Realising the economic power they possess, Kenyans living abroad have also been seeking to come up with ingenious ways to invest back at home. This is how a group of Kenyans decided to set up a unique university, which not only provides education and conducts research as is the norm of any institution of higher learning, but that promises to transform the lives of thousands by creating jobs and promoting the existing SMEs while also encouraging the creation of new ones.

Through the building of the proposed Sh100 billion university in Taita Taveta County, SMEs will have a piece of the immense project by being awarded tenders to supply all kinds of materials.

Indeed the county is enthusiastic that the project will go a long way in changing the economic fortunes of a section of its population through the expansion of employment opportunities and affording small firms a golden chance to participate in the project.

Besides the contracts to supply raw materials and render an assortment of services, entrepreneurs will also benefit immensely from transfer of skills and experiences as they undertake the project.

The plan, which borrows heavily from Worcester Polytechnic Institute (WPI) in the US, targets to create 500 new SMEs and 20,000 jobs in five years. While these looks overly ambitious, the project leaders say their forecasts are based on solid evidence from similar models of town universities elsewhere.

“The university town model is not new. Amherst Town in Massachusetts that President Uhuru Kenyatta studied at and where one of our founders, Prof. Philliph Mutisya of North Carolina Central University went to, is a university town,” says Dan Kamau who heads the site development office in Voi.

Another example, he says is Ann Arbor city that is home to the University of Michigan that has a population of 120,000 residents, with 45,000 students.

The investors’ desire to embed SMEs in the project is motivated by the need to generate shared wealth and prosperity within and in the precincts of the planned institution.

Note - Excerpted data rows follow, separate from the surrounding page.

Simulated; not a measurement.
{"material": "amorphous Hf₇₈Sc₂₂ oxide", "nominal_atomic_percent": {"Hf": 26.99, "O": 65.4, "Sc": 7.61}, "how_its_cells_were_made": "The learned potential PET-MAD-S 1.6 cooled 6 melts of about 103 atoms (starting temperature 4200 to 4500 K) at 91 to 300 K/ps, with its pressure corrected to DFT's, to 45% of their starting temperature, and then to 300 K in a few ps. VASP, in r²SCAN+rVV10 without spin, then relaxed each glass's atoms and volume at 0 K. Springs kept the hot anions from pairing. So fast a quench leaves more disorder than a real glass has, and the composition may really crystallise or unmix.", "cells": 6, "density": {"method": "The volume that VASP's r²SCAN+rVV10 gave after the learned potential's quench.", "known_error": "It was 4% from the measured density (root mean square) in 45 oxide glasses and dense films.", "g_per_cm3": 8.35}, "thermal_conductivity": {"method": "Calculated by the harmonic theory of Allen and Feldman, in r²SCAN+rVV10 without spin, by our plane-wave PAW DFT code. That relaxed each cell's atoms again at its volume, to 0.003 eV/Å, and found its force constants by perturbation theory, at 500 eV and Γ. They were interpolated to 4×4×4 wavevectors, with the long-ranged forces of the Born charges. A mode's diffusivity sums its couplings to the others by the heat flux, and we gave that sum's delta function a Gaussian's standard deviation of 1.1 to 1.2 meV, which is four spacings of the lower half of the modes. The modes have Bose–Einstein statistics, and the structure is frozen at every temperature. Anharmonicity, the long free paths of sound waves, any electrons' heat and a film's interfaces are left out.", "known_error": "It usually reads low, and it failed its check on films. For about 55 bulk oxide glasses at room temperature, it gave a median 0.8 of the measured value, and 0.65 to 1.1 for eight in ten. About a quarter of those were measured as diffusivities, which we multiplied by our own heat capacities. For 19 oxide and nitride films the median was 0.8 too, but that range was 0.5 to 1.6, and it predicted the changes between one laboratory's films no better than assuming none. In–Zn and In–Ga–Zn oxides read 0.45 to 0.75, and no oxide of Hf or Zr could be checked. Other temperatures are nearly unchecked, and the cold values can be much lower still, as Si₃N₄'s was at 100 K.", "numerical_tests": "In tests on three to fourteen oxide cells each, other k-points, a higher cutoff or HSE06 moved the value at 300 K by under 2%. Twice the atoms moved Al₂O₃'s by 2%, and SiO₂'s by −1 ± 8%. VASP's force constants, with our own sum, agreed within 3% in two cells.", "cautions": ["Some of these results are doubtful; see the notes after them."], "at_300_k_w_per_m_k": 0.849, "its_standard_error_over_the_cells": 0.01, "by_cell_at_300_k_w_per_m_k": {"1": 0.849, "2": 0.876, "3": 0.879, "4": 0.849, "5": 0.809, "6": 0.83}, "thermal_diffusivity_at_300_k_mm2_per_s": 0.333, "by_temperature_w_per_m_k": {"100 K": 0.401, "150 K": 0.566, "200 K": 0.692, "250 K": 0.783, "300 K": 0.849, "400 K": 0.93, "500 K": 0.975, "600 K": 1.0}, "notes_on_the_results": {"cautions": ["In cell 2, the Bragg reflections are near or over our limit for a glass, so there may be some crystalline order.", "In cell 1, some interpolated modes away from Γ are imaginary, and are left out."]}}, "minimum_thermal_conductivity": {"method": "Cahill and Pohl's formula, for comparison, with the speeds of sound from Voigt's averages of VASP's r²SCAN+rVV10 elastic constants. For those a learned potential proposed how the ions follow a strain.", "known_error": "For about 75 oxides and nitrides, the value at 300 K was a median 1.0 times the measured one, and 0.7 to 1.6 for eight in ten. Such cells' Young's moduli average about a fifth under the measured ones, so the speeds are probably a tenth low.", "longitudinal_and_transverse_speeds_km_per_s": [4.96, 2.56], "at_300_k_w_per_m_k": 0.94, "at_high_temperature_w_per_m_k": 1.1}, "thermodynamics": {"method": "Our harmonic sums over the same r²SCAN+rVV10 modes of our DFT code, at constant volume.", "known_error": "They weren't checked against measurements. They leave out anharmonicity, expansion, the glass transition and the configurational entropy.", "heat_capacity_j_per_g_k": {"100 K": 0.124, "150 K": 0.188, "200 K": 0.239, "250 K": 0.277, "300 K": 0.305, "400 K": 0.34, "500 K": 0.36, "600 K": 0.372}, "vibrational_entropy_at_300_k_j_per_k_and_mole_of_atoms": 19.8, "zero_point_energy_mev_per_atom": 67.9}, "vibrations": {"method": "Our sums over the same harmonic r²SCAN+rVV10 modes and Allen–Feldman diffusivities of our DFT code, with the cells pooled. A participation ratio is 1 where all atoms share a mode's energy equally.", "known_error": "They weren't checked against measurements. In four cells of various glasses, VASP's wavenumbers agreed within about 5 cm⁻¹ (root mean square). So small a cell describes the lowest band poorly, and overstates a localised mode's participation ratio.", "columns": ["per cent of the modes", "their mean diffusivity in mm²/s", "per cent of the conductivity at 300 K", "their mean participation ratio at Γ", "per cent of the infrared intensity at Γ, by the Born charges of every cell"], "by_wavenumber_per_cm": {"0 to 50": [1.6, 0.845, 5.4, 0.16, 0.1], "50 to 100": [7.4, 0.478, 13.9, 0.22, 0.7], "100 to 150": [9.9, 0.372, 14.2, 0.25, 1.4], "150 to 200": [8.5, 0.333, 10.6, 0.32, 2.8], "200 to 250": [7.9, 0.275, 7.8, 0.37, 5.9], "250 to 300": [7.3, 0.272, 6.8, 0.35, 11.1], "300 to 350": [7.5, 0.305, 7.5, 0.36, 16.4], "350 to 400": [7.4, 0.319, 7.2, 0.36, 16.1], "400 to 450": [7.3, 0.311, 6.4, 0.35, 11.8], "450 to 500": [7.2, 0.295, 5.5, 0.33, 11.3], "500 to 550": [6.8, 0.287, 4.7, 0.31, 7.4], "550 to 600": [5.9, 0.279, 3.6, 0.3, 5.7], "600 to 650": [4.2, 0.28, 2.3, 0.27, 3.3], "650 to 700": [3.3, 0.3, 1.7, 0.27, 2.0], "700 to 750": [3.5, 0.25, 1.4, 0.23, 1.7], "750 to 800": [2.7, 0.151, 0.6, 0.14, 1.3], "800 to 850": [1.2, 0.08, 0.1, 0.06, 0.9], "850 to 900": [0.2, 0.041, 0.0, 0.03, 0.1]}}, "dielectric_response": {"method": "Perturbation theory in r²SCAN+rVV10 by our DFT code, on a shifted 2×2×2 mesh, with the ions' part from the harmonic modes at Γ. One soft mode can dominate that part in a cell, so these are medians over every cell.", "known_error": "These weren't themselves checked against measurements. In 356 oxide cells both constants were a median 2% above those of a method in VASP, whose static constant erred by about 25% against measured oxides. That one was 1.6 to 1.8 times too high for five of nine films with much La or Zr, and only 0.4 to 0.6 of the four highest measured constants, those of Nb₂O₅, SrTa₂O₆, LaLuO₃ and a bismuth borate.", "electronic_dielectric_constant": 4.36, "static_dielectric_constant": 20.1, "mean_born_charges_e": {"Hf": 4.96, "O": -2.49, "Sc": 3.82}}, "notes_on_the_results": {"remarks": ["1 of the 6 melts showed Bragg peaks at first, and ended amorphous only when cooled again, faster."]}, "run_times": ["r²SCAN+rVV10 relaxation, perturbation theory with a field and Allen–Feldman sums in our DFT code, 6 runs (101 to 104 atoms): 817 to 1,024 s each on 16 vCPUs (AMD EPYC)."]}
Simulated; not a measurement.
{"formula": "RaPaO3", "space_group": "Pnma", "property": "relaxed structure and formation energy", "method": {"name": "r²SCAN", "program": "dft", "known_error": "On compounds of Pa to Cm in our tests, with or without rVV10, it missed over 50 measured formation enthalpies by 0.07 to 0.08 eV per atom and 147 volumes by 2.2% on average."}, "notes": ["The values with spin–orbit coupling rest on a further run, with no atom moved and the spins started along c. All the others leave it out. With Pa to Cm we haven't tested the coupling's effect on the formation energy against measurement, and it can differ much between functionals and between programs.", "The hull is built from a list of measured and predicted phases of these elements, in the same method. Most of those were relaxed by a learned potential and then loosely by DFT, which in a few left the potential's cell as it was.", "In our tests the cohesive energies of Th to Cm missed by up to 1 eV per atom.", "A label such as O1 counts that element's sites, in the structure's order.", "The formation energy is relative to bcc Ra, tetragonal Pa and O₂ molecules.", "Rough estimates, from structures that learned potentials relaxed, put some other structures of this formula higher, and DFT didn't calculate them.", "Nearly all the compounds of Ra from which the hull is built are copies of like elements' compounds, so a missing competing phase is likelier than usual.", "Few compounds of Pa have been made, so a missing competing phase is likelier than usual.", "A partly filled 5f shell has several states in r²SCAN, and a calculation can end in one that is up to 0.1 eV per atom above the lowest, with another gap and another ranking of the magnetic orders.", "The moments on protactinium are the spins alone, without the orbital moment, which opposes the spin and is usually as large or larger. The real moments on protactinium, and their order, may be quite different, or they may vanish.", "Radium and protactinium have no stable isotopes, so this crystal is radioactive.", "With spin–orbit coupling a gap in r²SCAN is usually too narrow, so it needn't be nearer the real one than the gap without.", "r²SCAN can choose the wrong magnetic order, or give one to a crystal that really has none."], "values": {"formation_energy_eV_per_atom": -3.444, "energy_above_hull_meV_per_atom": 0, "cohesive_energy_eV_per_atom": 6.72, "band_gap_eV": 0.72, "gap_is_direct": true, "least_direct_gap_eV": 0.72, "density_g_per_cm3": 9.21, "volume_Å3_per_atom": 18.22, "magnetic_order": "antiferromagnetic", "kind_of_order_is_decided_in_this_method": true, "net_moment_μB_per_formula_unit": 0.0, "formation_energy_with_spin_orbit_eV_per_atom": -3.442, "band_gap_with_spin_orbit_eV": 0.59, "dimensions_of_bonding": 3, "is_polar": false, "nearest_neighbours_Å": {"Pa–O": 2.28, "Ra–O": 2.81}, "neighbours": {"Ra": "12 O at 2.81 to 3.58 Å [distorted RaO₁₂ cuboctahedron]", "Pa": "6 O at 2.28 Å [PaO₆ octahedron]", "O1": "2 Pa at 2.28 Å (159° apart) and 3 Ra (1 at 2.81, 1 at 3.12 and 1 at 3.30 Å)", "O2": "2 Pa at 2.28 Å (163° apart) and 4 Ra at 2.89 to 3.52 Å"}, "shortest_distances_of_other_pairs_Å": {"Ra–Pa": 3.85}, "lowest_mixture_of_other_formulas": [{"formula": "Ra2Pa2O7", "space_group": "Imma", "share_of_atoms": 0.733, "formation_energy_eV_per_atom": -3.631, "structure_is_by_analogy": true}, {"formula": "PaO2", "space_group": "Fm-3m", "share_of_atoms": 0.2, "formation_energy_eV_per_atom": -3.833, "structure_is_from": "the Materials Project"}, {"formula": "Ra", "share_of_atoms": 0.067}], "energy_above_that_mixture_meV_per_atom": -15}, "structure": {"cell": {"a": 6.354, "b": 8.966, "c": 6.395}, "sites": [["Ra", "4c", 0.0079, 0.25, 0.4949], ["Pa", "4a", 0, 0, 0], ["O", "4c", 0.4939, 0.25, 0.5654], ["O", "8d", 0.2378, 0.5357, 0.7381]], "relaxed_in": "r²SCAN", "before_relaxation": {"source": "a guess, made by putting other elements into another crystal's structure, with its cell estimated from like compounds, by learned potentials and a fit to DFT's volumes", "space_group": "Pnma", "cell": {"a": 6.363, "b": 8.971, "c": 6.4}, "sites": [["Ra", "4c", 0.0196, 0.25, 0.4892], ["Pa", "4a", 0, 0, 0], ["O", "4c", 0.48, 0.25, 0.5877], ["O", "8d", 0.2275, 0.5494, 0.7278]]}}, "notes_on_the_results": {"notes": ["DFT reaches this structure both by itself and after a learned potential has taken the relaxation's first steps. No distortion of lower symmetry was looked for, except any that an order of spins or orbitals brings, so the crystal may be unstable against one.", "Through its 12 O, Ra shares faces with 6 Ra and 8 Pa, and corners with 12 Ra. Through its 6 O, Pa shares faces with 8 Ra, and corners with 6 Pa (Pa–O–Pa 159 to 163°).", "The relaxed crystal is itself among the listed phases, one built by analogy with a form of BaUO₃.", "The band gap is direct, at Γ. The valence bands are as high at a point near k = (0.28, 0, 0.17), to within 0.01 eV. r²SCAN puts the filled 5f levels of protactinium too high and the empty ones too low, so the real gap may be much wider than r²SCAN's, as it was by 1.5 to 2 eV in our tests of three dioxides. Here k is in the reciprocal axes of the conventional cell.", "Spin–orbit coupling changes the gap by at most a third, and on average narrows the direct gaps by under a third of the least one, so the bands are taken not to be inverted by it."]}, "run_times": {"relaxation_and_ground_state": ["The learned potential PET-MAD, first guess at the structure, which DFT may not use (20 atoms): 13 s on 4 vCPUs (AMD EPYC).", "r²SCAN single point, 3 runs (20 atoms): from 56 s (72 k-points, light settings) to 2.4 min (36 k-points, spin-polarised) on 4 vCPUs (Intel Xeon), summing to 5.5 min.", "r²SCAN single point, 21 runs (spin-polarised): from 25 s (20 atoms, 72 k-points, light settings) to 4.3 min (40 atoms, 32 k-points, light settings) on 16 vCPUs, summing to 32 min.", "r²SCAN relaxation, 6 runs (20 atoms, spin-polarised): from 97 s (72 k-points, 4 steps) to 4.3 min (72 k-points, 7 steps) on 16 vCPUs (Intel Xeon), summing to 15 min.", "r²SCAN single point with band energies, 3 runs (20 atoms, spin-polarised): from 56 s (96 k-points, bands at 25 k-points) to 2.1 min (96 k-points, bands at 93 k-points) on 16 vCPUs (Intel Xeon), summing to 4.3 min.", "r²SCAN+SOC single point with band energies, 2 runs (20 atoms, 36 k-points): 6.4 min (bands at 17 k-points) and 19 min (with a search for the band edges over many further k-points) on 16 vCPUs (Intel Xeon).", "Together these used 21 vCPU-hours."]}}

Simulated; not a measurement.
{"formula": "TlPr(SeO3)2", "space_group": "C2/c", "property": "relaxed structure and formation energy", "method": {"name": "r²SCAN", "program": "our DFT code", "known_error": "On compounds of trivalent lanthanides with 4f in the core in our tests, it missed measured volumes by 1.5% and five formation enthalpies by 0.1 eV per atom on average. Its competing phases and elements may have used any of our builds. Put on one zero, their energies agreed within 0.13 meV per atom in nine of ten, but about one magnetic run in fifty ended in another state."}, "notes": ["A learned potential took the relaxation's first steps, and DFT finished it. No distortion of lower symmetry was looked for, except any that an order of spins or orbitals brings, so the crystal may be unstable against one.", "The values with spin–orbit coupling rest on a further run, with no atom moved. All the others leave it out. In our tests on six compounds, our DFT code and VASP differed by 0.01 eV per atom on average in the coupling's effect on the formation energy.", "The hull is built from a list of measured and predicted phases of these elements, in the same method. Most of those were relaxed by a learned potential and then loosely by DFT, which in a few left the potential's cell as it was.", "A label such as O1 counts that element's sites, in the structure's order.", "Our list of phases has no other structure of this formula, so none was compared.", "Pr is calculated as trivalent, with its 4f electrons held in the core, so their moment and levels are left out. Its PAW file is pslibrary's, regenerated with an added f projector that was set by agreement with VASP.", "Holding 4f in the core leaves false steps in formation energy from one lanthanide to the next. In our tests against measurement, and relative to La₂O₃, the sesquioxides in plain r²SCAN are bound too weakly by 0.4 eV for each Pr, 0.25 for Nd and 0.1 for Sm, and too strongly by up to 0.1 for Tb to Er and 0.2 for Tm. Gd's and Lu's, with 4f in the valence, are 0.15 and 0.2 too weak on that scale. The steps are smaller in alloys. The energy above the hull mostly cancels these steps. A frozen 4f shell overstates the lanthanides' contraction. In our r²SCAN tests against measured cells, insulators' volumes were typically 2% too large with Pr or Nd and 1 to 2% too small with Dy to Tm, against 0.5% too large with Y, La or Lu. Pr's filled 4f level can really lie above the anions' bands, and narrow the gap greatly. Pr₂O₃'s measured optical gap is 3.9 eV (quoted by Boust et al., arXiv:2110.00400), while in our test HSE06 gave 5.3 with Pr's 4f shell frozen.", "The gap in r²SCAN is usually too narrow, unless a real 4f level lies inside it.", "Its values with spin–orbit coupling are our DFT code's without it, plus the changes that VASP finds in r²SCAN, since our DFT code can't add it with our PAW files that hold 4f electrons in the core."], "structure": {"cell": {"a": 8.682, "b": 10.795, "c": 7.788, "beta": 107.72}, "sites": [["Tl", "4e", 0, 0.1596, 0.25], ["Pr", "4e", 0, 0.5564, 0.25], ["Se", "8f", 0.2052, 0.1244, 0.8014], ["O", "8f", 0.0921, 0.3871, 0.0722], ["O", "8f", 0.1873, 0.2747, 0.7394], ["O", "8f", 0.2252, 0.0471, 0.6205]], "relaxed_in": "r²SCAN", "before_relaxation": {"source": "a calculated one from the Alexandria database", "space_group": "C2/c", "cell": {"a": 8.892, "b": 10.833, "c": 8.014, "beta": 109.83}, "sites": [["Tl", "4e", 0, 0.1616, 0.25], ["Pr", "4e", 0, 0.5535, 0.25], ["Se", "8f", 0.2065, 0.1246, 0.7967], ["O", "8f", 0.0907, 0.3908, 0.07], ["O", "8f", 0.189, 0.2795, 0.7497], ["O", "8f", 0.2285, 0.0553, 0.6134]]}}, "values": {"formation_energy_eV_per_atom": -1.661, "energy_above_hull_meV_per_atom": 10, "band_gap_eV": 4.05, "gap_is_direct": true, "least_direct_gap_eV": 4.05, "density_g_per_cm3": 5.72, "volume_Å3_per_atom": 17.38, "magnetic_order_without_4f_moments": "none", "formation_energy_with_spin_orbit_eV_per_atom": -1.642, "band_gap_with_spin_orbit_eV": 3.98, "least_direct_gap_with_spin_orbit_eV": 3.98, "dimensions_of_bonding": 3, "is_polar": false, "nearest_neighbours_Å": {"Se–O": 1.69, "Pr–O": 2.46, "Tl–O": 2.78}, "neighbours": {"Tl": "8 O at 2.78 to 3.32 Å and 4 Se (2 at 3.51 and 2 at 3.57 Å) [4 more O at 3.87 to 3.91 Å]", "Pr": "8 O at 2.46 to 2.56 Å", "Se": "3 O (2 at 1.69 and 1 at 1.74 Å) and 2 Tl at 3.51 and 3.57 Å", "O1": "1 Se at 1.74 Å, 2 Pr at 2.47 and 2.56 Å and 1 Tl at 3.04 Å", "O2": "1 Se at 1.69 Å, 1 Pr at 2.46 Å and 1 Tl at 2.78 Å", "O3": "1 Se at 1.69 Å, 1 Pr at 2.55 Å and 2 Tl at 3.19 and 3.32 Å"}, "lowest_mixture_of_other_formulas": [{"formula": "Pr2(SeO3)3", "space_group": "P2_1/c", "share_of_atoms": 0.7, "formation_energy_eV_per_atom": -1.995, "structure_is_from": "the Materials Project"}, {"formula": "Tl2SeO3", "space_group": "P2_1/c", "share_of_atoms": 0.3, "formation_energy_eV_per_atom": -0.916, "structure_is_from": "OQMD"}], "energy_above_that_mixture_meV_per_atom": 10}, "notes_on_the_results": {"notes": ["Through its 8 O, Tl shares edges with 2 Tl, 3 Pr and 2 Se, and corners with 4 Pr and 4 Se. Through its 8 O, Pr shares edges with 3 Tl, 2 Pr and 2 Se, and corners with 4 Tl and 4 Se. Through its 3 O, Se shares edges with 1 Tl and 1 Pr, and corners with 2 Tl and 2 Pr.", "The formation energy is relative to hcp Tl, double hcp Pr, trigonal Se and O₂ molecules.", "No moments survive from a start with parallel spins.", "The band gap is direct, at a point near k = (0.34, 0, −0.35). The valence bands are as high at a point near k = (0.25, 0, −0.47), to within 0.01 eV. Here k is in the reciprocal axes of the conventional cell.", "In VASP's r²SCAN, the gap with spin–orbit coupling is 3.98 eV, against 4.05 eV without it."]}, "run_times": {"relaxation_and_ground_state": ["The learned potential PET-OMat, first guess at the structure, which DFT may not use (20 atoms): 8 s on 4 vCPUs (AMD EPYC).", "Our DFT code, r²SCAN single point (20 atoms, 32 k-points, spin-polarised): 31 s on 4 vCPUs (Intel Xeon).", "Our DFT code, r²SCAN relaxation, 2 runs (20 atoms): 21 s (32 k-points, 11 steps) and 21 s (128 k-points, 2 steps) on 16 vCPUs (Intel Xeon).", "Our DFT code, r²SCAN single point with band energies, 3 runs (20 atoms, 32 k-points): from 8 s (bands at 73 k-points) to 41 s (bands at 34 k-points) on 16 vCPUs, summing to 62 s."]}}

The establishment of the university also involves setting up 6,000 residential units, presenting huge opportunities for small businesses which are the project’s priority.

Already, the group has identified a 1,500-acre land out of the 3,000 acres needed for the establishment of the university.

“The approved plan is for a university that can accommodate 30,000 students and 90,000 residents on 3,000 acres of land,” says Mr Kamau.

The university model, he says is based on WPI project-based learning approach which brings together SMEs, education investors as well as property developers, town planners and designers, among other players. “We call it university town because the ratio of students to residents will be one student to three residents,” Mr Kamau says.

More opportunities also lie in wait from the way the university conducts its learning, which incorporates WPI project-based research and innovation.

“Over 1,000 persons have so far expressed interest to be part of the project. The project will transform their lives as they work and create wealth for themselves,” Mr Kamau says.

“The biggest loss in Kenya every year is when persons stay idle when they would have been building the town, house, road, producing material, educating children or doing something that develops Kenya.”

The university’s approach has made Wall Street Journal rate WPI as number one university in combining research and teaching. Bloomberg Business rates WPI as having the best Undergraduate Business School.

WPI has over 40 project-based learning centres in six continents and 25 countries.

“The university through projects done by students will help communities create solutions for complex issues like the human wildlife conflict, floods, landslides, water planning and others progressively.

Once they have firmly set base in Taita Taveta, the group plans to explore other counties and even across the borders.